Is there a missing premise? Or is the argument just bollocks? Will any presuppositionalist reply to a question rather than just asking them?

4 comments:

Robert said...

I'm not a presuppositionalst, but I've always assumed that they meant something along the lines of, "it is possible to prove anything if and only if God exists".

Anonymous said...

Hello Tony,

I have answered your question:

http://hezekiahahaz.blogspot.com/2012/04/answering-mrlloyds-question.html

Tony Lloyd said...

Hi Hesekiah

Well, I suppose you tried. Still hasn't actually answered the question though.

You do give a little clue later on in the comments thread:

"proof" by reducing everybody else to absurdity.

You haven't reduced everyone else to absurdity. At most you have reduced everyone to either theism or certainty-scepticism even if the argument is accepted. Certainty-scepticism is not an absurd position.

Note that this "proof" is not the same level of "proof" as the “proof” in the argument. You can reduce other people’s arguments to absurdity without God: call it “proof-lite”. If God is necessary for proof then proof is not proof-lite, call the other concept of proof “proof-max”.

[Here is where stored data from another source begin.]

- a free-standing (100) film of 2 cation layers cut from body-centred tetragonal (P42/mnm) GaN, indexed on a 5.5 × 5.5 × 3.2 Å cell, bare: r2SCAN+rVV10 (remark: not checked against measurements; the k-mesh can miss a band edge) electron affinity from the bulk CBM, averaged over both surfaces 3.42 eV
- the aqueous reaction HF + In(OH)2(OGa(OH)2(H2O))(H2O) → Ga(OH)3(H2O) + InF(OH)2(H2O), undissociated molecules at 1 mol/L in pure water, no explicit solvent: r2SCAN-D4/SMD//B3LYP-D4 (remark: checked against only a few measurements; the continuum hydrates HF too weakly) Gibbs free energy change for the reaction at 25 °C -4.2 kJ mol⁻¹
- gas-phase reaction MoO2Br2 + B(OH)(OSiH3)2 → MoO2(OB(OSiH3)2)Br + HBr, second reactant: a molecular model of boron's hydroxyl; surface modeled: silica: ωB97X-D3(BJ) length of the first reactant's molybdenum–bromine bond undergoing reaction 2.38 angstrom, Mayer bond order of the first reactant's reacting molybdenum–bromine bond 1.03, Hirshfeld charge of Mo in the first reactant 0.83 e, r(H-O) for the reacting bond of reactant 2 0.96 angstrom, Mayer's bond order for the reacting hydrogen-oxygen bond in the second-listed reactant 0.91
- an isolated pair of neutral F and Ga atoms, lowest electronic state found, relative to the separate atoms: scalar-relativistic Hartree-Fock (remark: not checked against measurements) E_int at R = 1 Å 37.91 eV, E_int at R = 1.1 Å 19.67 eV, E_int at R = 1.2 Å 8.872 eV, E_int at R = 1.3 Å 2.608 eV, E_int at R = 1.4 Å -0.928 eV, E_int at R = 1.5 Å -2.833 eV
- interstitial H atom near the interface of a GeO2 layer on Ge(001), on the a-GeO2 side, 0.8 Å from interface 1, bonds to O: 1 at charge +1, 1 at charge -1: TASK (remark: one site in one model; shallow levels aren't counted; includes a wider rearrangement of the stack; the H stays a proton, with its electrons on the stack's own atoms) q(E_F = E_VBM), Ge 1 e, most stable charge state for a Fermi level at the Ge conduction-band edge -1 e
- Mo(NH3)(OH)(ad) → Mo(NH2)(OH)(ad) + H(ad) on β-Mo2N(001) (Mo/N-terminated): harmonic transition-state theory on RPBE//rev-vdW-DF2 log10 of the forward rate constant in s⁻¹ at 200 °C 5.8, log10 of the forward rate constant in s⁻¹ at 300 °C 7.0, log10 of the forward rate constant in s⁻¹ at 400 °C 7.8
- low-density amorphous InGaZnO4 (5.53 g/cm³), Ga atom (neighbours O at 1.81, 1.84, 1.89 and 1.91 Å; nearest metal Ga at 3.01 Å; 6.8 Å from the defect) at an O vacancy holding one H (charge 0; as H on metal; the missing O was bonded to 1 In and 2 Ga; nearest metals Ga at 1.6 Å, In at 2.1 Å, Ga at 2.4 Å, In at 3.5 Å and Zn at 3.5 Å): r2SCAN meta-GGA (remark: not checked against measurements; a learned potential made the glass; this method's Ga and In couplings were 30 to 70% too small in two measured radicals; the isotropic part lacks core polarization; this form is never the stable one in HSE06) isotropic component of the ⁶⁹Ga hyperfine coupling tensor 37.5 MHz, ⁶⁹Ga principal HFCC (smallest in magnitude) 34.2 MHz, ⁶⁹Ga hyperfine coupling A_yy (intermediate-magnitude principal value) 35.0 MHz, largest-magnitude principal value of the ⁶⁹Ga hyperfine tensor 43.1 MHz
- a-InGaZnO (In:Ga:Zn = 2:3:1), O atom (bonded to 1 In and 2 Ga; to 2 In and 1 Ga without the defect; 3.11 Å from the defect) at an O vacancy holding one H (charge +1; as H on metal; the missing O was bonded to 1 In, 2 Ga and 1 Zn; nearest metals Ga at 2.0 Å, Ga at 2.2 Å, Zn at 2.2 Å, In at 2.6 Å and Ga at 2.9 Å): HSE06 on r2SCAN geometries (remark: such values missed their lab check; a learned potential made the glass; includes a lasting rearrangement of the glass) oxygen-17 quadrupolar coupling C_Q 5.00 MHz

## RuW4Ta5 (P4/mmm, No. 123)
rev-vdW-DF2 results
computed VBM–CBM gap: 0.00 eV

## RuYPO (P4/nmm, No. 129), neutral ruthenium on the yttrium site, 32-site supercell, all Δμ = 0 relative to the elemental phases
r²SCAN results
ΔEf: 9.38 eV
Calculated properties

Ga2Se3 monolayer in the α-In2Se3 structural family, biaxial strain of +2%, optimized from a polar starting geometry, lower metal four-coordinate and upper metal six-coordinate
functional: HSE06 on r2SCAN+rVV10 geometries
remark: not checked against measurements; another form is lower than the polar one
out-of-plane 2D polarization (positive upward): -11.23 pC/m
electrostatic potential step (vacuum above minus below): -1.268 V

Co₂₁Sn₂B₆ [Fm3̄m], (110) face by r2SCAN -> work function 4.45 eV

First-principles data

| Formula | Symmetry | Method | net spin moment [μB per atom] |
|---|---|---|---|
| FeGa3 | P4_2/mnm | r2SCAN | 0.0 |
| Ta6N5 | R-3m | r2SCAN | 0.0 |
| Ir4B3H | I4/mcm | PBEsol | 0.0 |
| TlYTeSe | R3m | r2SCAN+rVV10 | 0.0 |
| LaGe2 | Cmcm | r2SCAN | 0.0 |
| ScMoGe | I4/mmm | r2SCAN | 0.0 |
| PdAu2O4 | Fddd | HSEsol | 0.0 |
| NaSr15Ir8Ta8O48 | I-4 | r2SCAN | 0.0 |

r²SCAN+rVV10 run on F6FrRh (R-3) finished: formation energy from the elements = -2.09 eV atom⁻¹
DFT (PBEsol) run on Ge5N8Sn (Pm) (remark: doubtful: two programs disagree under PBEsol) finished: formation energy from the elements = -0.06 eV atom⁻¹
hybrid DFT (HSE06) run on Pb2S4SnZn (Pmm2) (remark: doubtful: it includes the strain energy of another functional's geometry) finished: formation energy from the elements = -0.47 eV atom⁻¹
r²SCAN+D3(BJ) run on CdI3Na (C2/m) finished: formation energy from the elements = -1.19 eV atom⁻¹
optB88-vdW run on Al5Ni4Ru (P4/mmm) (remark: doubtful: it includes the strain energy of another functional's geometry) finished: formation energy from the elements = -0.65 eV atom⁻¹
mBEEF run on Al3CoTa2 (R-3m) finished: formation energy from the elements = -0.40 eV atom⁻¹
hybrid DFT (HSE06) run on C4NbTaTi2 (Pmmm) finished: formation energy from the elements = -0.92 eV atom⁻¹
N12 run on CuGe2HfPd (I-4m2) finished: formation energy from the elements = -0.51 eV atom⁻¹
PET-OMat-S+D3(BJ) (machine-learned potential) run on Cd2H6Sr (P-31m) finished: formation energy from the elements = 0.01 eV atom⁻¹
AM05 run on Ni5V (Cmmm) (remark: doubtful: it includes the strain energy of another functional's geometry) finished: formation energy from the elements = -0.18 eV atom⁻¹
PET-OMat-S (machine-learned potential) run on La4Pt2Cu5Ag (Fmm2) finished: formation energy from the elements = -0.51 eV atom⁻¹
SevenNet-l3i5 (machine-learned potential) run on AgCuInSc (F-43m) finished: formation energy from the elements = -0.30 eV atom⁻¹
DFT (PBEsol) run on CaGePRh2 (I4mm) finished: formation energy from the elements = -0.96 eV atom⁻¹
RPA@r²SCAN run on NaRhSe2 (P-3m1) finished: formation energy from the elements = -0.84 eV atom⁻¹
OFR2 run on Ga2O7Si2 (Fd-3m) finished: formation energy from the elements = -2.21 eV atom⁻¹
DFT (PBEsol) run on NaLiNb2S4 (P-3m1) finished: formation energy from the elements = -1.38 eV atom⁻¹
Computed values

ωB97X-D3(BJ) run on gaseous IrO2Cl2, name: dichlorodioxoiridium finished: center-to-ligand Ir-O separation = 1.701 Å, center-to-ligand Ir-Cl separation = 2.224 Å, Cl–Ir–Cl angle = 89 degrees, angle between the Ir–Cl and Ir–O bonds = 111 degrees, O–Ir–O angle = 119 degrees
According to DFT-HSE06, monoclinic TlAlS2 (space group C2/c, #15) has a net magnetic moment μ of 0.00 μ_B/atom.
At the DFT-HSE06 level, rhombohedral NaLuSe2 (space group R-3m, #166) shows a computed Eg^dir of 3.91 eV.
At the DFT-PBE level, orthorhombic BaAl2 (space group Imma, #74) shows a net magnetic moment μ of 0.00 μ_B/atom.
At the r2SCAN+rVV10 level, CsKZrO3 (space group C2/m) shows a crystallographic density Dx of 5.07 g/cm³, an energy relative to competing phases of 85 meV per atom and a cohesive energy (E_coh) of 5.36 eV per atom.
According to DFT-PBEsol, mixed F/Br-terminated 3C-SiC(111) (Si face, F:Br = 2:1, ε = +2.5%) has a grafting energy of -0.938 eV per site.
According to DFT-r2SCAN, cubic Co2ZrPb (space group Fm-3m, #225) has an atomic volume of 16.0 Å3/atom.
At the the learned potential PET-MAD (on structures that it relaxed and DFT didn't) level, tetragonal Na4SiS4 (space group P-421c, #114) (ion: Na, by: vacancy) shows a sodium vacancy migration energy Em (machine-learning interatomic potential) of 0.17 eV and a MLIP migration energy for three-dimensional vacancy-mediated Na diffusion of 0.21 eV.
At the DFT-r2SCAN level, Gd3Sc3OsPd2 (space group P-62m) shows a net magnetic moment μ of 2.63 μ_B/atom.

Computed values

ScHfSb in No. 129, Mg on the Sc site (Mg_Sc), 1 in 8 / r2SCAN meta-GGA / density of states within about 0.4 eV of the Fermi energy: 0.677 states/eV per atom
keatite (SiO2) in P43212, Fe substituting for Si (site 1 of 2), 1 in 12 / r2SCAN meta-GGA / theoretical width of the largest electronic gap close to EF: 2.506 eV; vs experiment: undoped SiO2 (amorphous): band gap = 8.8 eV (photoconductivity threshold taken as the gap)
Calculated properties

Compound & System & Theory & Remark & out-of-plane IR intensity per cell [km/mol] \\
\hline
otherwise H-covered Si(110) & band of the Si-N stretch of NH2 bonded to Si (mixed with the motion of the slab's own bonds; one mode per cell) at the reacting site after the step NH3(g) → NH2* + H* (at two bonded surface atoms (bare Si and bare Si)), 1.3 nm² cell & r²SCAN+rVV10 & not checked against measurements; this method's intensities are noisy on Si and Ge, and weak ones by twofold or more; the product may have lower forms & 8.6 \\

Task: estimate the DFT (PBEsol) result for ordered Cd₀.₂₅Zn₀.₇₅S₀.₅Se₀.₅ (No. 38).
Answer: average electron effective mass 0.11 m0

Q: What does DFT (PBEsol) give for Cu3Au-type NbIr₃ (+2% uniaxial strain along [111]) (remark: without LO-TO splitting)?
A: The top zone-centre optical mode is 179 1/cm.

Q: What does HSE06+BSE give for Zn2Hf2SO5 (P1)?
A: The n_BSE(589 nm) is 2.315.

Q: What does PET-OMat-S (machine-learned potential) give for ordered HfSi₀.₇₅Ge₀.₂₅ (No. 6)?
A: The polycrystalline transverse sound velocity is 2.835 km s⁻¹ and the Debye temperature (elastic) is 361.3 K.

Q: What does r2SCAN meta-GGA give for In₄NAs₃ (No. 156) (at 6 GPa)?
A: The atomic volume is 23.2 Å3/atom.

Q: What does r2SCAN meta-GGA give for Sc₃SbTe₂ (No. 71) (remark: without LO-TO splitting)?
A: The top zone-centre optical mode is 221 1/cm.

Task: estimate the r2SCAN meta-GGA result for Cu3Au-type Pt₃In (remark: without LO-TO splitting).
Answer: top zone-centre optical mode 182 1/cm

Task: estimate the DFT (PBEsol) result for ordered Hf₀.₇₅Ti₀.₂₅N (No. 139).
Answer: ΔHf -1.87 eV/atom

Task: estimate the PET-OMAD-S (machine-learned potential) result for CoNi₂Al₃ (No. 123).
Answer: Hill-averaged shear modulus GH 72.90 GPa, VRH Young's modulus 190.4 GPa, elastic tensor component C11 231.7 GPa, elastic tensor component C12 120.7 GPa, elastic tensor component C13 147.0 GPa and elastic tensor component C33 183.7 GPa

Task: estimate the M06-2X result for AgLi₂PS₄ (No. 121) (+6.75% shear strain between [100] and [001]).
Answer: computed minimum direct energy gap 6.173 eV

Q: What does r2SCAN+rVV10 give for Sc₂GeSb₂Te₇ (No. 164)?
A: The average electron effective mass is 0.85 m0.

Q: What does DFT (PBEsol) give for hexagonal lanthanum(III) oxide (No. 164) (+2.4% shear strain between [0001] and [11-20])?
A: The softest optical mode frequency at q = 0 (negative if unstable) is 103.7 1/cm, the direction-averaged lattice contribution to the thermal conductivity at room temperature is 3.645 W m⁻¹ K⁻¹, the κL perpendicular to c at room temperature is 3.765 W m⁻¹ K⁻¹, the κph ∥ c at room temperature is 3.405 W m⁻¹ K⁻¹ and the mean phonon thermal conductivity κph at room temperature, excluding phonon-isotope scattering is 3.646 W m⁻¹ K⁻¹.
DFT results

C7H14CuN4S2 [P2_1, No. 4] / r2SCAN+rVV10 / second-order elastic constant C46 -0.5 GPa
C10H10N2NaO4ReS2 [P-1, No. 2] / r2SCAN+rVV10 / second-order elastic constant C44 13.1 GPa / second-order elastic constant C55 6.0 GPa / second-order elastic constant C66 8.4 GPa / second-order elastic constant C14 0.8 GPa / second-order elastic constant C15 -1.5 GPa / second-order elastic constant C16 0.8 GPa
LaRh2As [Cmcm] / r2SCAN meta-GGA / second-order elastic constant C11 190 GPa / second-order elastic constant C12 107 GPa / second-order elastic constant C13 94.2 GPa / second-order elastic constant C22 210 GPa / second-order elastic constant C23 116 GPa / second-order elastic constant C33 201 GPa
SmCoB5O10 [P2_1/c, No. 14] / r2SCAN+U / second-order elastic constant C46 -1.5 GPa
Mo2GaC [C2/m] / r2SCAN meta-GGA / second-order elastic constant C46 -2.3 GPa
NdPd2Si [Pnma, No. 62] / r2SCAN meta-GGA / second-order elastic constant C44 35.8 GPa / second-order elastic constant C55 55.4 GPa / second-order elastic constant C66 33.8 GPa
CuAuAl2Te4 [I-4, No. 82] / r2SCAN+rVV10 / second-order elastic constant C11 78.8 GPa / second-order elastic constant C12 47.9 GPa / second-order elastic constant C13 49.4 GPa / second-order elastic constant C33 77.9 GPa / second-order elastic constant C44 31.3 GPa / second-order elastic constant C66 32.0 GPa
Ta2C [Pnnm, No. 58] / r2SCAN meta-GGA / second-order elastic constant C44 121 GPa / second-order elastic constant C55 121 GPa / second-order elastic constant C66 181 GPa
C12H32N2O9 [C2, No. 5] / r2SCAN+rVV10 / second-order elastic constant C44 4.8 GPa / second-order elastic constant C55 9.4 GPa / second-order elastic constant C66 9.1 GPa / second-order elastic constant C15 1.5 GPa / second-order elastic constant C25 1.6 GPa / second-order elastic constant C35 -2.5 GPa
Zr4CoCu [P4/mcc] / r2SCAN meta-GGA / second-order elastic constant C11 149 GPa / second-order elastic constant C12 132 GPa / second-order elastic constant C13 80.9 GPa / second-order elastic constant C33 145 GPa / second-order elastic constant C44 22.3 GPa / second-order elastic constant C66 7.3 GPa
TiTa3(PO4)6 [P1, No. 1] / r2SCAN+U / second-order elastic constant C44 42.1 GPa / second-order elastic constant C55 40.6 GPa / second-order elastic constant C66 51.1 GPa / second-order elastic constant C14 12.0 GPa / second-order elastic constant C15 6.6 GPa / second-order elastic constant C16 2.4 GPa
C16H32N2O9 [C2, No. 5] / r2SCAN+rVV10 / second-order elastic constant C11 46.6 GPa / second-order elastic constant C12 14.2 GPa / second-order elastic constant C13 11.0 GPa / second-order elastic constant C22 45.4 GPa / second-order elastic constant C23 15.9 GPa / second-order elastic constant C33 35.5 GPa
r²SCAN run on H_i in amorphous InGaZnO4 with a low mass density of 4.75 g/cm³, 168-atom sample no. 2 (remark: a learned potential made the glass; not checked against measurements) finished: ⟨E⟩ over all O sites minus E of the most stable configuration found, charge state +1 = 0.98 eV, standard deviation of the energy over all O sites, charge +1 = 0.38 eV
r²SCAN+rVV10 run on dried non-crystalline SiO2 with strained, surface-exposed Si and free OH at an areal density of 1.4 nm⁻², C atom (in CHO2; bonded to H and 2 O) of reacted HCOOH (split into CHO2 (on Si) and H (on O)), coverage 0.69 per nm² (remark: one small patch, and a learned potential made the glass; the surface is metastable, as it has a lower form; other products may be lower) finished: d(C–H) = 1.10 Å, min. C-O bond distance = 1.20 Å, maximum C–O bond length = 1.34 Å, vertical position with respect to the top non-H surface atom prior to adsorption = 1.0 Å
Simulation summary

Calculations on V₈Pd (#139) with DFT-r2SCAN yield a volume of 13.4 Å³/atom.
Calculations on Sc3AgAu2Al3 (P31c) with DFT-HSE06 yield a volume of 18.5 Å³/atom.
Crystal & Space group & Case & Theory & Remark & Formation energy per atom [eV atom⁻¹] \\
\hline
Ag8In3 & C2/m & - & r2SCAN+D3(BJ)-ATM & - & 0.0 \\
YMn2B2 & I4/mmm & - & DFT-LDA & doubtful: it includes the strain energy of another functional's geometry & -0.4 \\
HfZr3Ti4Ge4 & Amm2 & - & r2SCAN meta-GGA & - & -0.8 \\
SnZrO3 & R-3 & nanosheet, 1-layer-thick film & r2SCAN+rVV10 & - & -2.7 \\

Simulation summary

(110) brannerite-type copper metavanadate surface (space group C2/m, No. 12) by r2SCAN+U+rVV10 -> γ_surf 0.95 J m⁻²
rhombohedral Ni2SiTe (space group R3m, No. 160) by r2SCAN -> shear modulus G 38 GPa, Young's modulus E 98 GPa
hexagonal tantalum disulfide (space group P-62c, No. 190) by r2SCAN+rVV10 -> ΔH_f -1.20 eV atom⁻¹; vs experimental value: TaS2 (hexagonal): formation enthalpy = -354 kJ/mol (298 K)
trigonal La2SnO (space group P3_121, No. 152) by r2SCAN -> magnetic moment per atom 0.00 μB per atom
cubic Cs2CaCdCl6 (space group Fm-3m, No. 225) by r2SCAN+rVV10 -> magnetic moment per atom 0.00 μB per atom
tetragonal lead(II) oxide (space group P4/nmm, No. 129) by r2SCAN -> donor level depth E_C − E_D (hydrogenic model) 35.8 meV, effective donor Bohr radius a_D 14.8 angstrom, total (electronic + ionic) dielectric constant ε_0 for screening of a point charge 13.6
(0001) MAX-phase chromium aluminum carbide surface, spin-unpolarized by PBEsol -> γ_surf 2.59 J m⁻²
orthorhombic CsZnI3 (space group Cmc2_1, No. 36) by HSE06 -> computed bandgap energy 4.09 eV
monoclinic LaMn2AuTe2O12 (space group C2/c, No. 15) by r2SCAN+U -> shear modulus G 49 GPa, Young's modulus E 128 GPa
triclinic Na4Li3Ag2Mg3Te8 (space group P1, No. 1) by r2SCAN -> computed minimum vertical gap between the valence and conduction bands 0.71 eV
orthorhombic Li13Zn11N12 (space group Pmm2, No. 25) by r2SCAN -> cell volume per atom 9.5 Å3/atom
cubic boron arsenide (space group F-43m, No. 216) by r2SCAN+rVV10 -> cell volume per atom 13.6 Å3/atom; vs experimental value: volume = 13.63 Å³/atom (diffraction)
(10-12) trigonal Ca4Zn2As2Te3 surface (space group P-3m1, No. 164) by r2SCAN -> γ_surf 0.49 J m⁻²
TlYO2 (space group R-3m) by r2SCAN -> computed bandgap energy 1.78 eV
orthorhombic BaLuHO2 (space group P2_12_12_1, No. 19) by r2SCAN -> ion-clamped dielectric constant (r²SCAN) 4.09
triclinic Gd8AuGa7O24 (space group P-1, No. 2) by r2SCAN (remark: the magnetic order is undecided) -> magnetic moment per atom 0.00 μB per atom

A Zn_i⁰ center in Zn6Cd2S5Se3 (space group P3m1) (48-atom cell, from the pure elements) was studied in DFT-LDA (remark: doubtful: it includes the strain energy of another functional's geometry), where its E_form equals 2.9 eV.

Within DFT-LDA, a neutral W vacancy (site 3 of 3) in VW3Se8 (space group Pmm2) (24-atom cell, from the pure elements) (remark: doubtful: it includes the strain energy of another functional's geometry) is found to have an E_form of 5.0 eV.

Within OFR2, a V_Al⁰ center (8-fold site) in Al3CuRh4 (space group R-3m) (32-atom cell, from the pure elements) (remark: doubtful: it includes the strain energy of another functional's geometry) is found to have an E_form of 3.9 eV.

Within r²SCAN, a V_Cu⁰ center (4-fold site) in Cu7SrO12 (space group Im-3) (40-atom cell, from the pure elements) is found to have an E_form of 5.9 eV.

A Ca_Pt⁰ center (site 1 of 2) in Pt2Ca (space group P63/mmc) (36-atom cell, Pt-rich) was studied in PET-OMat-S (machine-learned potential), where its E_form equals 3.1 eV.

A B_i⁰ center in Cu3Mg2Ge (space group R-3m) (24-atom cell, from the pure elements) was studied in mBEEF (remark: doubtful: it includes the strain energy of another functional's geometry), where its E_form equals 2.9 eV.

A Ge_Si⁰ center (next to 1 Ge and 3 Sn) in Sn2GeSi (space group Pm) (24-atom cell, from the pure elements) was studied in PET-OMat-S (machine-learned potential), where its E_form equals -0.2 eV.

A neutral O interstitial in In5Al3As4Sb4 (space group R3m) (48-atom cell, from the pure elements) was studied in MACE-MPA-0 (machine-learned potential), where its E_form equals -1.0 eV.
* Mg12Pt8Zn5 [R3m]: DFT (r2SCAN) ρ_calc 8.53 g cm⁻³, ΔE vs. competing phases 69 meV per atom, cohesion energy 3.56 eV atom⁻¹, density of states at the Fermi energy 0.35 per eV per atom
* weberite-type Gd3NbO7 [Cmcm]: DFT (r2SCAN) (remark: the magnetic order is undecided) net spin moment 0.00 μB/atom
* KGaAs2O7 [P-1]: DD-r2SCANH with spin-orbit coupling computed band-gap energy 7.13 eV
* AlO12ScW3 [P213]: DFT-PBEsol net spin moment 0.00 μB/atom
* LaRu3SnZr4 [P4/nmm]: DFT (r2SCAN) (remark: the magnetic order is undecided) net spin moment 0.00 μB/atom
* KMg3O15Sb3Ti2 [P-3]: hybrid DFT (HSE06) computed band-gap energy 4.81 eV
* Mg6O8Ti [C2/m], (001)-oriented surface: DFT (r2SCAN) (remark: may be polar) surface energy 3.37 J/m^2
* CaRe9Ru50 [P-62m]: DFT-PBEsol net spin moment 0.00 μB/atom
* CuGaO6Si2 [C2/c]: the study of doping limits (r2SCAN, against HSE06's band edges) n-type dopability limit below the conduction-band minimum (CBM) 2.67 eV
* C14 LuMg2: DFT (r2SCAN) ρ_calc 5.01 g cm⁻³, ΔE vs. competing phases -13 meV per atom, cohesion energy 2.63 eV atom⁻¹, density of states at the Fermi energy 0.76 per eV per atom
* AlHO2 [P63mc]: r2SCAN+rVV10 formation energy from the elements -2.52 eV atom⁻¹ [measured: Al2O3(H2O) (boehmite, Cmcm): formation enthalpy -471 kcal/mol (298 K)]
* Fe8Sc3Ta [P-4m2], (113)-oriented surface: DFT (r2SCAN) surface energy 2.43 J/m^2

Plug that into Bahnsen’s “proof”:

The transcendental proof-lite for God's existence is that without him, it is impossible to prove-max anything.

Now, if we accept the “argument” we are forced either to accept God, or that we cannot prove-max anything. “Fine”, we say, “we’ll use proof-lite”.

You can either accept that we happily run our lives using proof-lite (in which case the argument fails), or you can insist that we absolutely must prove-max everything (in which case the argument is contradictory and fails).

Unknown said...

Even for a valid argument it is only a sound argument with a true conclusion if the premises are also true.

But whatever argument we construct we then need another to prove the premises of the current one.

Premises from presupposition or by definition can't contribute to soundness, since they are themselves not reached by proof - they are not themselves the results of a sound deductive argument.

The consequence is that deductive proofs are always provisional. So, you can't prove anything. So, the transcendental proof proves nohing about God.

Unfortunately, by the same argument, I can't prove this argument correct.

But the provisional nature of "can't prove anything" (or "nothing can be proved") is not sufficient to prove "can prove something".

Since we can't prove that we "can prove something" the matter of proving stuff says nothing about God.

Deductive logic is only useful within a limited context, to ensure the imtermediate steps we take are justified. It says nothing about our premises, which are always contingent. All human knowledge is contingent.

The transcendental argument fails miserably. The argument could fail equally well with non-biblical gods, fairy magic, or any made-up stuff being used as a presupposition. Presupposition by its very nature is nonsense.

The one remaining puzzle for me is how the minds of presuppositionalists actually work. I mean, I get faith, blind faith. That's just about making stuff up, believing it, and denying any requirement for logic or reason. But presuppositionalists somehow manage to deny logic and convince themselves they can do logic, a better logic. Totally mental.